I'm looking for someone familiar with Python, Django, Celery, Big Data, Postgres. We are currently working on a SaaS product and need to improve and enhance a given code.
You'll be dealing with a SaaS product (not in production nor set up on a live server yet) that is for the purpose of lead generation. Company and contact information shall be automatically obtained by the system and give the user the possibility to find prospective customers.
The following things need to be done and integrated in the existing code:
- check and debug celery worker / tasks for working properly again (maybe seperate different tasks to different workers; check why saving problems occur)

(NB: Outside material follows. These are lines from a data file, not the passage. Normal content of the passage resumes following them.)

Relaxed structures from a DFT study of one Sn atom on free-standing pristine hexagonal bilayer SiO2

They can include metastable forms and reference structures, such as a clean host or a free molecule. Learned potentials proposed many of the starting structures, and made any amorphous part.

A slab (56 O, 28 Si and 1 Sn atoms), relaxed in r2SCAN+rVV10:
85
Lattice="13.1546 4.5569 0 -10.5236 9.1137 0 0 0 18" pbc="T T F"
O -1.328 2.299 6.505
O 1.306 2.265 6.505
O 3.934 2.296 6.497
O -5.242 4.557 6.493
O 0.019 4.556 6.496
O 5.28 4.557 6.493
O 10.54 4.557 6.504
O -6.589 6.819 6.496
O -1.327 6.817 6.494
O 3.935 6.819 6.493
O 9.198 6.817 6.495
O -3.958 6.855 6.493
O 1.304 6.853 6.494
O 6.566 6.853 6.493
O -7.87 9.115 6.505
O -2.61 9.114 6.493
O 2.65 9.115 6.496
O -3.958 11.374 6.494
O -1.326 11.411 6.496
O 1.303 11.371 6.505
O 3.937 11.407 6.505
Si 2.629 1.519 7.037
Si -0.001 3.038 7.037
Si 5.261 3.038 7.031
Si -5.263 6.077 7.03
Si -0.001 6.076 7.03
Si 5.261 6.076 7.029
Si 10.523 6.075 7.036
Si -7.894 7.596 7.037
Si -2.632 7.595 7.029
Si 2.63 7.595 7.03
Si 7.892 7.595 7.029
Si -2.632 10.633 7.03
Si 2.63 10.633 7.037
Si 0 12.152 7.037
O 5.264 3.04 8.643
O -5.259 6.075 8.642
O -0.001 6.08 8.643
O 5.26 6.076 8.641
O 10.504 6.085 8.649
O -2.632 7.596 8.641
O 2.63 7.591 8.643
O 7.888 7.596 8.642
O -2.635 10.631 8.643
O 2.647 1.531 8.651
O -0.002 3.059 8.65
O -7.875 7.585 8.65
O 2.631 10.612 8.65
O -0.019 12.14 8.65
Si 2.639 1.527 10.252
Si -0.003 3.049 10.251
Si 5.265 3.042 10.254
Si -5.257 6.074 10.253
Si -0.002 6.082 10.253
Si 5.26 6.076 10.252
Si 10.511 6.08 10.25
Si -7.883 7.591 10.251
Si -2.632 7.595 10.253
Si 2.631 7.589 10.254
Si 7.886 7.597 10.253
Si -2.637 10.629 10.254
Si 2.632 10.621 10.251
Si -0.01 12.144 10.251
O -1.341 2.317 10.828
O 1.335 2.318 10.829
O 3.949 2.285 10.795
O 6.576 2.279 10.793
O -0.006 4.563 10.794
O 5.267 4.559 10.792
O 10.476 4.555 10.828
O -6.57 6.837 10.794
O -3.942 6.829 10.791
O -1.314 6.843 10.791
O 1.315 6.835 10.793
O 3.943 6.829 10.791
O 6.572 6.84 10.791
O 9.2 6.835 10.793
O -7.849 9.116 10.829
O -2.64 9.113 10.792
O 2.633 9.108 10.794
O 7.891 9.114 10.791
O -1.32 11.385 10.794
O 1.294 11.353 10.829
O 3.97 11.353 10.828
Sn -0.001 0 11.507

A slab (56 O, 28 Si and 1 Sn atoms), relaxed in r2SCAN+rVV10:
85
Lattice="13.1546 4.5569 0 -10.5236 9.1137 0 0 0 18" pbc="T T F"
O -1.307 2.304 5.485
O 1.324 2.285 5.487
O 3.955 2.305 5.487
O 6.585 2.285 5.484
O -5.237 4.573 5.487
O 0.026 4.573 5.487
O 5.287 4.573 5.486
O 10.548 4.573 5.496
O -6.569 6.841 5.484
O -1.308 6.841 5.487
O 3.955 6.842 5.483
O 9.216 6.841 5.484
O -3.939 6.862 5.487
O 1.322 6.863 5.484
O 6.585 6.861 5.487
O -7.868 9.131 5.484
O -2.604 9.13 5.485
O 2.658 9.131 5.496
O -1.308 11.42 5.496
O 1.323 11.398 5.466
O 3.955 11.418 5.495
Si 2.645 1.535 6.024
Si 0.014 3.054 6.024
Si 5.276 3.054 6.023
Si -5.248 6.092 6.023
Si 0.014 6.092 6.024
Si 5.275 6.092 6.023
Si 10.538 6.095 6.024
Si -7.876 7.613 6.023
Si -2.617 7.611 6.024
Si 2.645 7.608 6.023
Si 7.907 7.611 6.023
Si -2.62 10.647 6.024
Si 2.639 10.652 6.02
Si 0.019 12.165 6.02
O 2.645 1.534 7.635
O 0.012 3.054 7.635
O 5.278 3.054 7.634
O -5.251 6.092 7.635
O 0.015 6.093 7.635
O 5.274 6.093 7.634
O 10.537 6.1 7.635
O -7.872 7.615 7.634
O -2.618 7.612 7.635
O 2.646 7.603 7.634
O 7.909 7.609 7.634
O -2.624 10.646 7.635
O 2.609 10.671 7.634
O 0.051 12.147 7.635
Si 2.645 1.537 9.247
Si 0.015 3.055 9.247
Si 5.276 3.055 9.247
Si -5.248 6.091 9.247
Si 0.013 6.092 9.247
Si 5.276 6.092 9.246
Si 10.539 6.099 9.246
Si -7.873 7.616 9.246
Si -2.618 7.61 9.247
Si 2.644 7.604 9.246
Si 7.906 7.61 9.247
Si -2.623 10.645 9.246
Si 2.652 10.645 9.241
Si 0.007 12.172 9.242
O -1.295 2.287 9.784
O 1.336 2.307 9.781
O 3.967 2.286 9.782
O 6.597 2.306 9.784
O -5.261 4.572 9.781
O 0.002 4.574 9.782
O 5.264 4.574 9.781
O 10.529 4.574 9.768
O -3.927 6.839 9.782
O 1.335 6.84 9.783
O 6.597 6.84 9.781
O -6.557 6.861 9.784
O -1.296 6.862 9.781
O 3.967 6.863 9.784
O 9.227 6.861 9.784
O -7.888 9.132 9.784
O -2.632 9.128 9.784
O 2.631 9.129 9.768
O -1.295 11.395 9.768
O 1.336 11.419 9.82
O 3.965 11.403 9.768
Sn 1.352 11.444 12.534

A slab (56 O, 28 Si and 1 Sn atoms), relaxed in r2SCAN+rVV10:
85
Lattice="13.1546 4.5569 0 -10.5236 9.1137 0 0 0 18" pbc="T T F"
O -1.323 2.265 5.507
O 1.308 2.304 5.478
O 3.939 2.263 5.508
O 6.57 2.302 5.495
O -0.043 4.562 5.508
O 5.22 4.562 5.497
O 10.483 4.562 5.497
O -3.955 6.821 5.499
O 1.309 6.82 5.497
O 6.57 6.821 5.499
O -6.585 6.86 5.496
O -1.324 6.86 5.496
O 3.939 6.86 5.499
O 9.201 6.861 5.497
O -7.933 9.12 5.507
O -2.672 9.119 5.498
O 2.59 9.118 5.499
O 7.851 9.119 5.499
O -1.323 11.378 5.498
O 1.308 11.416 5.499
O 3.938 11.378 5.497
Si 2.607 1.527 6.032
Si -0.014 3.04 6.032
Si 5.246 3.045 6.036
Si -5.281 6.081 6.035
Si -0.019 6.084 6.035
Si 5.244 6.081 6.036
Si 10.502 6.079 6.036
Si -7.912 7.597 6.036
Si -2.65 7.6 6.035
Si 2.612 7.599 6.036
Si 7.874 7.6 6.036
Si -2.65 10.638 6.035
Si 2.612 10.637 6.036
Si -0.019 12.156 6.035
O 2.575 1.545 7.646
O 0.017 3.022 7.646
O 5.251 3.047 7.646
O -5.284 6.083 7.647
O -0.02 6.089 7.646
O 5.244 6.08 7.647
O 10.499 6.078 7.646
O -7.911 7.595 7.647
O -2.649 7.598 7.646
O 2.611 7.598 7.647
O 7.877 7.6 7.647
O -2.652 10.638 7.646
O 2.613 10.638 7.647
O -0.019 12.158 7.647
Si 2.619 1.52 9.254
Si -0.027 3.046 9.253
Si 5.25 3.047 9.258
Si -5.282 6.082 9.259
Si -0.019 6.088 9.258
Si 5.244 6.082 9.26
Si 10.5 6.076 9.258
Si -7.914 7.594 9.258
Si -2.651 7.6 9.259
Si 2.613 7.599 9.26
Si 7.875 7.601 9.259
Si -2.649 10.637 9.258
Si 2.611 10.636 9.259
Si -0.019 12.155 9.259
O -1.297 2.217 9.78
O 3.963 2.226 9.777
O 6.593 2.339 9.795
O 1.336 2.352 9.831
O -0.089 4.563 9.777
O 5.181 4.563 9.794
O 10.436 4.56 9.794
O -3.934 6.785 9.792
O 1.329 6.784 9.794
O 6.593 6.785 9.793
O -6.564 6.899 9.794
O -1.304 6.897 9.795
O 3.962 6.898 9.792
O 9.224 6.9 9.794
O -7.986 9.119 9.781
O -2.716 9.118 9.792
O 2.546 9.118 9.793
O 7.808 9.12 9.792
O -1.301 11.338 9.792
O 3.959 11.338 9.794
O 1.328 11.452 9.792
Sn 1.49 2.624 12.522

A slab (56 O, 28 Si and 1 Sn atoms), relaxed in r2SCAN+rVV10:
85
Lattice="13.1546 4.5569 0 -10.5236 9.1137 0 0 0 18" pbc="T T F"
O -1.343 2.278 6.844
O 1.322 2.259 6.843
O 3.946 2.329 6.823
O -6.567 6.815 6.818
O -1.315 6.815 6.847
O 1.309 6.843 6.845
O 3.933 6.839 6.846
O 9.187 6.842 6.817
O -1.325 11.357 6.822
O 1.3 11.4 6.842
O 3.965 11.406 6.844
O 0.014 4.538 6.887
O -5.253 4.558 6.854
O 5.288 4.574 6.854
O 10.424 4.551 6.872
O -3.939 6.824 6.851
O 6.558 6.865 6.851
O -7.781 9.12 6.875
O -2.639 9.097 6.854
O 2.631 9.132 6.888
O -3.952 11.385 6.856
Si 2.664 1.534 7.387
Si -0.005 3.006 7.375
Si 5.269 3.054 7.387
Si -5.258 6.073 7.387
Si 0.004 6.071 7.39
Si 5.256 6.091 7.389
Si 10.485 6.078 7.387
Si -7.857 7.593 7.388
Si -2.627 7.58 7.389
Si 2.624 7.6 7.39
Si 7.886 7.599 7.387
Si -2.639 10.617 7.387
Si 2.634 10.665 7.375
Si -0.035 12.138 7.386
Sn -0.001 0 9
O 2.72 1.616 9.001
O -0.004 2.922 9
O 5.266 3.053 9
O -5.257 6.083 9
O 0.011 6.079 9
O 5.241 6.096 9
O 10.421 6.164 8.999
O -7.793 7.505 9.001
O -2.613 7.576 9
O 2.617 7.591 9
O 7.887 7.587 9
O -2.637 10.619 9
O 2.634 10.75 9
O -0.091 12.056 8.999
Si 2.664 1.533 10.614
Si -0.005 3.007 10.625
Si 5.269 3.055 10.613
Si -5.257 6.072 10.613
Si 0.005 6.071 10.61
Si 5.256 6.091 10.612
Si 10.486 6.078 10.612
Si -7.856 7.593 10.613
Si -2.627 7.58 10.612
Si 2.625 7.6 10.61
Si 7.887 7.598 10.613
Si -2.64 10.617 10.613
Si 2.634 10.665 10.625
Si -0.035 12.138 10.613
O 6.581 2.287 11.145
O -0.002 4.539 11.114
O 5.268 4.574 11.147
O 10.41 4.551 11.126
O -3.929 6.807 11.15
O 6.568 6.848 11.15
O -7.794 9.12 11.128
O -2.659 9.097 11.147
O 2.615 9.133 11.113
O 7.884 9.113 11.146
O -1.336 2.266 11.156
O 1.329 2.271 11.157
O 3.954 2.314 11.178
O -6.558 6.828 11.183
O -1.305 6.832 11.154
O 1.319 6.828 11.156
O 3.943 6.856 11.154
O 9.196 6.855 11.182
O -1.317 11.342 11.177
O 1.307 11.412 11.157
O 3.971 11.394 11.157

A slab (56 O and 28 Si atoms), relaxed in r2SCAN+rVV10:
84
Lattice="13.1546 4.5569 0 -10.5236 9.1137 0 0 0 18" pbc="T T F"
O -1.321 2.328 6.852
O 1.31 2.261 6.852
O 3.941 2.328 6.852
O -5.209 4.573 6.852
O 0.052 4.573 6.852
O 5.314 4.573 6.852
O 10.577 4.573 6.852
O -6.583 6.817 6.852
O -1.321 6.818 6.852
O 3.941 6.819 6.852
O 9.203 6.818 6.852
O -3.952 6.885 6.852
O 1.31 6.885 6.852
O 6.572 6.885 6.852
O -7.84 9.13 6.852
O -2.579 9.13 6.852
O 2.683 9.13 6.852
O -3.951 11.376 6.852
O -1.321 11.442 6.852
O 1.31 11.375 6.85
O 3.941 11.442 6.852
Si 2.645 1.535 7.388
Si 0.014 3.054 7.388
Si 5.276 3.054 7.388
Si -5.248 6.092 7.388
Si 0.014 6.092 7.388
Si 5.276 6.092 7.388
Si 10.538 6.092 7.388
Si -7.879 7.611 7.388
Si -2.617 7.611 7.388
Si 2.645 7.611 7.388
Si 7.907 7.611 7.388
Si -2.617 10.649 7.388
Si 2.644 10.649 7.388
Si 0.014 12.168 7.388
O 2.646 1.534 9
O 0.013 3.054 9
O 5.276 3.055 9
O -5.248 6.092 8.999
O 0.014 6.092 9
O 5.276 6.092 9
O 10.538 6.092 9
O -7.879 7.611 9
O -2.618 7.612 9
O 2.644 7.611 9
O 7.907 7.611 8.999
O -2.617 10.649 9
O 2.643 10.65 9
O 0.016 12.167 9
Si 2.645 1.535 10.611
Si 0.014 3.054 10.611
Si 5.276 3.054 10.611
Si -5.248 6.092 10.611
Si 0.014 6.092 10.611
Si 5.276 6.092 10.611
Si 10.538 6.092 10.611
Si -7.879 7.611 10.611
Si -2.617 7.611 10.611
Si 2.644 7.611 10.611
Si 7.907 7.611 10.611
Si -2.617 10.649 10.611
Si 2.644 10.649 10.611
Si 0.015 12.168 10.611
O -1.313 2.314 11.148
O 1.318 2.275 11.147
O 3.949 2.314 11.148
O -5.224 4.573 11.147
O 0.037 4.573 11.148
O 5.298 4.574 11.147
O 10.561 4.573 11.147
O -6.575 6.831 11.147
O -1.313 6.832 11.147
O 3.949 6.833 11.147
O 9.211 6.831 11.147
O -3.944 6.872 11.147
O 1.318 6.871 11.148
O 6.58 6.871 11.147
O -7.856 9.13 11.148
O -2.595 9.13 11.148
O 2.667 9.13 11.147
O -3.943 11.39 11.147
O -1.312 11.428 11.147
O 1.318 11.389 11.15
O 3.948 11.429 11.147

- improve code and make it more efficient and faster
- replace GoogleScraper & Proxy with Bing API (if possible just adding Bing API would be favorite - so that I just need to select in Django admin view which way to go for obtaining data (seperated between person or company data) - a) scraper or b) API
- every API request need to be downloaded in our own DB and each result needs to be stored there
- if multiple addresses have been found for a company, the one with highest identity factor should be choosen and shown as main address
- complete sites and all related subpages from websites should be downloaded and stored in DB (corporate website e.g. 1)Home 2) About Us 3) News 4) Team 5) Customers 6) Products 6a) Product A 6b) Product B ... etc ...
- subsquently all the important text (about us/home/product texts) shall be extracted and saved in the main database, directly associated with the company.